** ACTIONS TO TAKE **
• A. Decide whether each statement below agrees with the review of FlawBored's debut show, answering yes or no and quoting the exact words that settle it.
(i) Tim is one of several employees with a disability at the PR company.
(ii) The show was seen at a London festival earlier in the year.
(iii) The caption writer John is imaginary.
• B. Using the review of FlawBored's debut show, answer these questions.
(i) As what does Tim set about rebranding disability?
(ii) Who plays Helen from HR?
(iii) At which theatre is the show now running?

** TEXT UNDER STUDY **
══════

Theatre company FlawBored's debut show is a stonker, not only remarkable for being such an accomplished first turn but also for taking on so sensitive and necessary a subject in such a well thought-out and wonderfully funny way. I haven't laughed so much in ages.

As a piece of writing, it operates almost as a play within a play, though strictly I should probably say a comedy within a comedy because the laughs come thick and fast.

There is an underlying story about the monetisation of identity politics set in a PR company. After someone has ‘done an ableism’, talent manager Tim (Samuel Brewer), the company's only employee with a disability, is put in charge of devising a response. He sets about rebranding disability as the next trend, using the irresistibly intersectional "Blind, Gay and Brown" would-be influencer Ross (Aarian Mehrabani) as the front man of the campaign.

Flitting around them as the movement gains momentum is the fretful Helen from HR (Chloe Palmer) who, in in fear of getting it wrong, is pre-emptively guilty for doing so. Overcompensating whenever she speaks with Tim or Ross, Helen personifies the able anxiety that this show so effectively parodies.

Bookending and weaving in and out of that narrative is another where the cast of three step outside of those roles and, more as their true selves, address how they created the show.

The disability-led company put access at the centre of their creativity and are thoughtful in the way they share their working practice whilst also being comically incisive in sending up exaggerated and cack-handed examples of accommodating disabilities, like offering up one of the cast for a touch tour.

In overlaying a story about leveraging the mind-set of the non-disabled with this carefully balanced, very funny commentary, opportunities arise to incorporate points around inclusion, casual ableism, stereotyping and tokenism into the piece. But there is no exposition here; even when the action turns on a sixpence to become sinisterly and uncomfortably dark, the audio description is pure storytelling.

The cast of three are natural comedians at ease with each other and John, the imaginary caption writer, another source of mirth. The trio skilfully handle the sharp satire, and adopting a casually light-touch for the audience involvement they exude geniality.

In some senses, because of the self-selecting nature of audiences, the show preaches to the choir, but that is neither a criticism of the audiences nor of the show. The more the word gets out about the brilliant work that emerges from artists with disabilities, the sooner the scales will fall from the eyes of the ableists.

Having been seen earlier in the year at London's VAULT Festival, where it collected a bagful of 4 and 5 star reviews, it is no surprise that It's A Motherf**King Pleasure is now running at premier new writing venue Soho Theatre, where it is sure to sell out. Hopefully, it will enjoy a life elsewhere where many more people will get to see it, because rarely is serious awareness raising as funny as this.

══════

** DATASET ENTRIES **

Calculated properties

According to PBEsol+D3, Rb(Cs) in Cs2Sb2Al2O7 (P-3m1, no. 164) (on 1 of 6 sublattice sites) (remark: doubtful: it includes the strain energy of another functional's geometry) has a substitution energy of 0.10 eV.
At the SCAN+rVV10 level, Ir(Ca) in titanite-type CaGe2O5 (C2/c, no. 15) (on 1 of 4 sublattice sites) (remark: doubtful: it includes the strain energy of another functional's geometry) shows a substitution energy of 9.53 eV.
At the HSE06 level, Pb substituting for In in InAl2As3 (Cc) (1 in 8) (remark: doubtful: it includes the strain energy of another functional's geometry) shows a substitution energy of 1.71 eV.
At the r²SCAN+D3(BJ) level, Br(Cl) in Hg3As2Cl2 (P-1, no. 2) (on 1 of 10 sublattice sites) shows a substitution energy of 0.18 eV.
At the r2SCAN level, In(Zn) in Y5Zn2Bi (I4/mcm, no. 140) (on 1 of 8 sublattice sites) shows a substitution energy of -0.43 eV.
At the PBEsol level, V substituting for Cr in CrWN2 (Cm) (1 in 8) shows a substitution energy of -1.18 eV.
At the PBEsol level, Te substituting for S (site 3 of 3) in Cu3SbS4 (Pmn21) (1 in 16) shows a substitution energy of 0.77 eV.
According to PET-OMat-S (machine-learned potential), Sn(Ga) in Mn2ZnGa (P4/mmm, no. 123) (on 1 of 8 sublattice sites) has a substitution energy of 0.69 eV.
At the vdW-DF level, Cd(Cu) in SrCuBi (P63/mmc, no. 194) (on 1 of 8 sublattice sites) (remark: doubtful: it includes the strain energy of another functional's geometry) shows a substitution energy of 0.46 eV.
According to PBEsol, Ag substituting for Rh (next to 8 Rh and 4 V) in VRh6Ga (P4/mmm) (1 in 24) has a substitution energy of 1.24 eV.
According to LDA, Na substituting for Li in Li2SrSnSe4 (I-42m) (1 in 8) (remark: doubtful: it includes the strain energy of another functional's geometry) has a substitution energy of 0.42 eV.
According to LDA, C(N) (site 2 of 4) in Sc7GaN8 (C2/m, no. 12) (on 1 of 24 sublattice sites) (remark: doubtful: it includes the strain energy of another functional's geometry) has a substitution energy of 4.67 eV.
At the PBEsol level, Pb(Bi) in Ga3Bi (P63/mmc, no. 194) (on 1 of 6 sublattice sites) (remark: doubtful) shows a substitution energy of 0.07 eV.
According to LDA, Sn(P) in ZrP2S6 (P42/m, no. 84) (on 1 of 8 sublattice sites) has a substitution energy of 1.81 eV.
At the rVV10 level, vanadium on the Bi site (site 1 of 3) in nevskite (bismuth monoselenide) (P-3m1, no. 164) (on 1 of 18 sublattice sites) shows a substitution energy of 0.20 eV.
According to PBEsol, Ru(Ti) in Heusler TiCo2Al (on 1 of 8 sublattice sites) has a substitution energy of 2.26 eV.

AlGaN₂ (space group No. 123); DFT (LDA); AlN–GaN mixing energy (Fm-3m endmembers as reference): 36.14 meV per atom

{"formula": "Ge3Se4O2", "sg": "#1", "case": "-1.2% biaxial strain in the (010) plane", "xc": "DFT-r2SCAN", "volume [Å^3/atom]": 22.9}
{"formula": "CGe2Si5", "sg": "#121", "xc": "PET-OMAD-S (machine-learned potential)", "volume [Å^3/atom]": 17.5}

══════

** RESULTS OF THE EXERCISE **
• A.
(i) No: "the company's only employee with a disability".
(ii) Yes: "Having been seen earlier in the year at London's VAULT Festival".
(iii) Yes: "John, the imaginary caption writer".

• B.
(i) Tim sets about rebranding disability as the next trend.
(ii) Chloe Palmer plays Helen from HR.
(iii) The show is now running at Soho Theatre.